Though Schick can bang away with the most extravagant of percussionists, his art is more often subtle and quiet. Indeed, one of the festival’s high points may come on Sunday morning when the sun rises over the Ojai Art Center to Morton Feldman’s “For Philip Guston.” A nearly five-hour trio with flutist Claire Chase, pianist Sarah Rothenberg and percussionist Schick, “Guston” is a tribute to the painter, who was the composer’s friend. Since the concert starts at 5 a.m., people are being encouraged to camp out to Feldman’s soft, contemplative sounds.

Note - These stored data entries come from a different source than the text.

Computed values

At the DFT-PBEsol level, the (101̄0) face of wurtzite CdSe (film 7.5 angstroms in thickness) shows a valence band maximum below the vacuum level of 5.7 eV. Experiment gives CdSe (wurtzite, P63mc) an ionisation energy of 6.5 eV.

According to rev-vdW-DF2, a free-standing 2D crystal of titanium chloride TiCl₂ (Fmm2, no. 42) (4-layer slab) has a valence band maximum below the vacuum level of 4.4 eV.

At the DFT-HSE06 level, the (112̄0) face of AlGa₃P₃Sb (R3m, no. 160) (film 4.0 angstroms in thickness) shows a valence band maximum below the vacuum level of 5.9 eV.

According to DFT-PBEsol, the (110) face of strontium platinum hydride Sr₂PtH₆ (Cmce, no. 64) (film 5.1 angstroms in thickness) has a valence band maximum below the vacuum level of 4.1 eV.

At the mTASK level, the (101̄0) face of AlAs₂In₂P (P3̄m1, no. 164) (film 6.7 angstroms in thickness) shows a valence band maximum below the vacuum level of 4.2 eV.

At the DFT-r2SCAN level, the (010) surface of In5N2As2Sb (Cm) (4.0 Å film) shows a valence band maximum below the vacuum level of 5.4 eV.

According to DFT-HSE06, the (101̄0) face of K₂Mg₂O₇Si₂ (P3̄1m, no. 162) (film 8.8 angstroms in thickness) has a valence band maximum below the vacuum level of 5.0 eV.

According to HISS, a sheet of GeP (R-3m) (4 layers) has a valence band maximum below the vacuum level of 5.4 eV.

At the HISS level, the (100) face of H₂InO₅P (P1̄, no. 2) (film 10.4 angstroms in thickness) shows a valence band maximum below the vacuum level of 8.5 eV.

At the DFT (LDA) level, a thin film exposing the (110) face of As₂Cs₂Ga₂O (thickness ≈ 8 Å, indices referred to the ordered cell, K substituted for the outermost Cs) shows a valence band maximum below the vacuum level of 3.7 eV.

According to DFT-r2SCAN, the (010) face of magnesium cadmium selenide MgCdSe₂ (Cm, no. 8) (film 6.4 angstroms in thickness) has a valence band maximum below the vacuum level of 6.1 eV.

At the DFT-HSE06 level, the (100) surface of Cd2Zn3SSe4 (C2) (4.6 Å film) shows a valence band maximum below the vacuum level of 6.5 eV.

At the vdW-DF-cx level, the (010) surface of Ga2AlP3 (Cc) (17.3 Å film) shows a valence band maximum below the vacuum level of 5.5 eV.

According to DFT-PBEsol, the (100) face of Ag₂BaS₂SiTe₂ (C2, no. 5) (film 7.1 angstroms in thickness) has a valence band maximum below the vacuum level of 5.3 eV.

At the r²SCAN+rVV10 level, the (010) face of lithium iron aluminum oxide LiFeAl₂O₆ (C2/m, no. 12) (film 8.4 angstroms in thickness) (remark: not the ground state) shows a valence band maximum below the vacuum level of 6.7 eV.

According to r²SCAN+D4, the (100) surface of SrAu2SiSe4 (I222) (16.4 Å film) has a valence band maximum below the vacuum level of 5.2 eV.

According to DFT-PBEsol, the (010) face of β-YF3-type F₃Yb (film 10.1 angstroms in thickness) (remark: 4f levels left out) has a valence band maximum below the vacuum level of 9.2 eV.

According to DFT-HSE06, the (010) face of strontium copper tantalum sulfide SrCuTaS₄ (P2₁/m, no. 11) (film 8.3 angstroms in thickness) has a valence band maximum below the vacuum level of 6.4 eV.

At the DFT-PBEsol level, the (100) face of AsCa₂MgSb (Cmc2₁, no. 36) (film 6.6 angstroms in thickness) shows a valence band maximum below the vacuum level of 3.9 eV.

At the optPBE-vdW level, the (100) face of barium calcium zinc phosphide BaCaZnP₂ (Cmc2₁, no. 36) (film 4.2 angstroms in thickness) shows a valence band maximum below the vacuum level of 2.8 eV.

At the HSE06+D3 level, a free-standing 2D crystal of Pt₂S₃Se (Cm, no. 8) (1L) (remark: doubtful) shows a valence band maximum below the vacuum level of 6.9 eV.

At the HISS level, a (001) film of Sr2Sn (about 10 Å thick, with Ca for the outermost Sr) shows a valence band maximum below the vacuum level of 3.0 eV.

According to MGGAC, a free-standing 2D crystal of Mo₂SSe₂Te (Cm, no. 8) (1L) (remark: doubtful) has a valence band maximum below the vacuum level of 5.9 eV.

According to DFT-HSE06, a neutral Cl-on-Au antisite in a sheet of AgAuCl4 (36-atom cell) has a valence band maximum below the vacuum level of 7.8 eV.

At the DFT-PBEsol level, the (010) face of orthorhombic F₃Gd (film 3.5 angstroms in thickness) shows a valence band maximum below the vacuum level of 8.8 eV.

At the DFT-PBEsol level, the (100) face of MgO₄S (I4̄, no. 82) (film 10.4 angstroms in thickness) shows a valence band maximum below the vacuum level of 8.2 eV.

According to HLE16, the (110) face of gallium tantalum oxide GaTaO₄ (I4₁md, no. 109) (film 11.6 angstroms in thickness) has a valence band maximum below the vacuum level of 9.6 eV.

At the r²SCAN+rVV10 level, the (010) face of BaBrHO (Pnma, no. 62) (film 6.5 angstroms in thickness) shows a valence band maximum below the vacuum level of 6.0 eV.

According to DFT (LDA), the (100) face of Pb₂SSe₂Sn (Imm2, no. 44) (film 8.5 angstroms in thickness) has a valence band maximum below the vacuum level of 4.7 eV.

According to r²SCAN+rVV10, a free-standing 2D crystal of calcium thorium bromide CaThBr₆ (Pmma, no. 51) (1L) (remark: doubtful: a label or description may not fit the structure that was computed) has a valence band maximum below the vacuum level of 6.8 eV.

At the rev-vdW-DF2 level, a free-standing 2D crystal of Bi₂S₂Te (R3m, no. 160) (2-layer slab) (remark: doubtful) shows a valence band maximum below the vacuum level of 6.5 eV.

According to DFT-HSE06, the (110) face of barium titanium selenide Ba₂Ti₃Se₈ (C2/m, no. 12) (film 19.8 angstroms in thickness) has a valence band maximum below the vacuum level of 5.0 eV.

“The ending is as beautiful as music gets,” Schick said, “when you arrive at a moment of clarity, two notes at a time, with a descending melody on the glockenspiel. You really think you’ve seen God.”
This year’s festival will also present a celebration of Pierre Boulez, the conductor-composer who turned 90 in March. Boulez was Ojai’s music director seven times: His first stint was in 1967; his last, in 2003. By programming his works juxtaposed with composers he admired — Bartók, Ravel and Messiaen — Schick and Morris said they hope listeners will find Boulez’s music less forbidding.
“The idea is to present Boulez as one of the old masters in the creation of music today,” Morris said. “His music is remarkably transparent, even impressionistic. In one concert, we alternate pieces by Ravel and Boulez, and you won’t know where Ravel stops and Boulez begins and vice versa.”
All six of Bartók’s string quartets will be performed, a first in Ojai history. According to Andrew Bulbrook, a violinist in the Calder Quartet, which is performing these works at the festival, Bartók’s quartets represent the most enduring quartet cycle of the 20th century. “The bar never drops,” Bulbrook said. “Every single one of them is a great work.”
Schick conducts several concerts with his percussion ensemble, “red fish blue fish,” and on June 12 he’s scheduled to perform an all-percussion solo concert, including one of the first major works for percussion solo, Karlheinz Stockhausen’s “Zyklus” (1959), and Iannis Xenakis’ “Psappha” (1975).
In one of the most recent scores, Lei Liang’s “Trans” (for percussion and audience), written last year in honor of Schick’s 60th birthday, everybody is given stones to participate in the music-making.
But Schick said these compositions are relatively rare. The repertoire of major percussion pieces remains small and selective. “When Xenakis wrote ‘Psappha,’ every serious percussionist had to learn it, because it added 20% to the existing solo percussion repertoire that could live on and nourish us.”
For Schick, who grew up as one of five children on a farm in Iowa, the bucolic atmosphere of Ojai provides a familiar musical setting, fusing art and nature. His mother, an amateur pianist, used to play Chopin late at night. “The wind would be howling,” Schick said. “It was that farmhouse sound, the wind feeling like it arrived straight from the Hudson Bay.”